WHAT THIS TASK INVOLVES.
Wherever the word "Answer" appears in the entries, copy the whole line.

EXTRACTED INFORMATION.
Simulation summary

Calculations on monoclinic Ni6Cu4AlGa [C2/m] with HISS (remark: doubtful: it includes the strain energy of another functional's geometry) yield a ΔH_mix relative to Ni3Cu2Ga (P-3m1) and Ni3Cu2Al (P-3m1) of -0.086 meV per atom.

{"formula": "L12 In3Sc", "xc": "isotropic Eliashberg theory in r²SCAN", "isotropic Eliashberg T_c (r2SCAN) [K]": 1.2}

--

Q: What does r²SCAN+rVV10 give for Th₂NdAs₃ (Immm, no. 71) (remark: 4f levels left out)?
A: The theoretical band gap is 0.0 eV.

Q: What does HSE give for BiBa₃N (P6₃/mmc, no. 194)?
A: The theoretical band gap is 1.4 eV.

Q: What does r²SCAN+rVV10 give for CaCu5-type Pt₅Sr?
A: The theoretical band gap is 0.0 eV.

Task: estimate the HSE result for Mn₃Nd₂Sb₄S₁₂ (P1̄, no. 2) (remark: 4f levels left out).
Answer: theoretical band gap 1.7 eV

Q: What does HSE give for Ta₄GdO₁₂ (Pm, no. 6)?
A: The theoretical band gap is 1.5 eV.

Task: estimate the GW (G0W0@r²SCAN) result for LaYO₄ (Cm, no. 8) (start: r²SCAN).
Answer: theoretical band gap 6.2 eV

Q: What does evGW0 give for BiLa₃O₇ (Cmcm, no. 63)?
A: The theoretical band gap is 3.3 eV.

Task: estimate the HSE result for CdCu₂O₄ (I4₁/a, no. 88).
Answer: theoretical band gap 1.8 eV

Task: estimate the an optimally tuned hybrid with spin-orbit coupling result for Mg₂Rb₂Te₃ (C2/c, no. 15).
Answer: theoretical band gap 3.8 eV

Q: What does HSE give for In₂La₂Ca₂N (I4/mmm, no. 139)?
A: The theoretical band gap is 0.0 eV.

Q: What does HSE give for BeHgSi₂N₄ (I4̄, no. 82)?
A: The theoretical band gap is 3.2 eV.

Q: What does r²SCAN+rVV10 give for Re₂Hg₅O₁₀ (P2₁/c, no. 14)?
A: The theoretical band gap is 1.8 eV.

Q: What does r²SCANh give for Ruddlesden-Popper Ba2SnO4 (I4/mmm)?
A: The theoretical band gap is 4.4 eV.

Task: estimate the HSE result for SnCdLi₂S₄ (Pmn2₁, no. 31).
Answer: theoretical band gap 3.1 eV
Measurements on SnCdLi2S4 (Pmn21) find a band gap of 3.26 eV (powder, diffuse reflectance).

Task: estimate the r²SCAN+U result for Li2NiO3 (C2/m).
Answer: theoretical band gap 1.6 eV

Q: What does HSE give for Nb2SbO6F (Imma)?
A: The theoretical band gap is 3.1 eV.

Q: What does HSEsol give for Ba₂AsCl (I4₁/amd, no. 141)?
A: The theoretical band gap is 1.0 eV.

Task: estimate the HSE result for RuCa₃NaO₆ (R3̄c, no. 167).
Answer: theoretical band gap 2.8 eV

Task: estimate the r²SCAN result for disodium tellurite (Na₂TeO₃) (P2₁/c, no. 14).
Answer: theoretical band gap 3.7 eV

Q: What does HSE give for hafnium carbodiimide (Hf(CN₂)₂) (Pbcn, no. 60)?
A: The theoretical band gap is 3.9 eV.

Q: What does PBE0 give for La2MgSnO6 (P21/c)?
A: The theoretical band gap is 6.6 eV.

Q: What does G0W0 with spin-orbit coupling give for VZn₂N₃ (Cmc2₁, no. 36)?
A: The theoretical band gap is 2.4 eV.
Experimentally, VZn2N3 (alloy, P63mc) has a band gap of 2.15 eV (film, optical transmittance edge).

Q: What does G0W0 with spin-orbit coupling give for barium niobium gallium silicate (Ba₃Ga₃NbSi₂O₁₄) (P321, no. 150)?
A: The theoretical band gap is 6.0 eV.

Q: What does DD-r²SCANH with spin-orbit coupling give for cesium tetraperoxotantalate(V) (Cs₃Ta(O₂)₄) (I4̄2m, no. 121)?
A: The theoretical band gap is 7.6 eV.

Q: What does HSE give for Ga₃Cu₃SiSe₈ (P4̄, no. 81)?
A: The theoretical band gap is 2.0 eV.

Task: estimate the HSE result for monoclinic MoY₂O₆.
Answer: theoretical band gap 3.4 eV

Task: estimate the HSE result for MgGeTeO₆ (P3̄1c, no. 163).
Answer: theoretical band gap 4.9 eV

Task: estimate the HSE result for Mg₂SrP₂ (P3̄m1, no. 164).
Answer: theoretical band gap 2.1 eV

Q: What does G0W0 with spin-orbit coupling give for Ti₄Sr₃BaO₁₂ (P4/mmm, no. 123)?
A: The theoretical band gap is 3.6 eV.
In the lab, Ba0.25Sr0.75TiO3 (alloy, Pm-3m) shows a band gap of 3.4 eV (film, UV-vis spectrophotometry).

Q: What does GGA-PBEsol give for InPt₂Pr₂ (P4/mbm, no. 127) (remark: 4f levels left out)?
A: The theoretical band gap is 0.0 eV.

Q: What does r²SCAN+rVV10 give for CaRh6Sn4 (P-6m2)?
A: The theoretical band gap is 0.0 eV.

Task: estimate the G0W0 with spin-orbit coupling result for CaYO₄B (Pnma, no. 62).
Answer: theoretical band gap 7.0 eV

SOLUTION TO THIS EXERCISE.
Answer: theoretical band gap 1.7 eV
Answer: theoretical band gap 6.2 eV
Answer: theoretical band gap 1.8 eV
Answer: theoretical band gap 3.8 eV
Answer: theoretical band gap 3.1 eV
Answer: theoretical band gap 1.6 eV
Answer: theoretical band gap 2.8 eV
Answer: theoretical band gap 3.7 eV
Answer: theoretical band gap 3.4 eV
Answer: theoretical band gap 4.9 eV
Answer: theoretical band gap 2.1 eV
Answer: theoretical band gap 7.0 eV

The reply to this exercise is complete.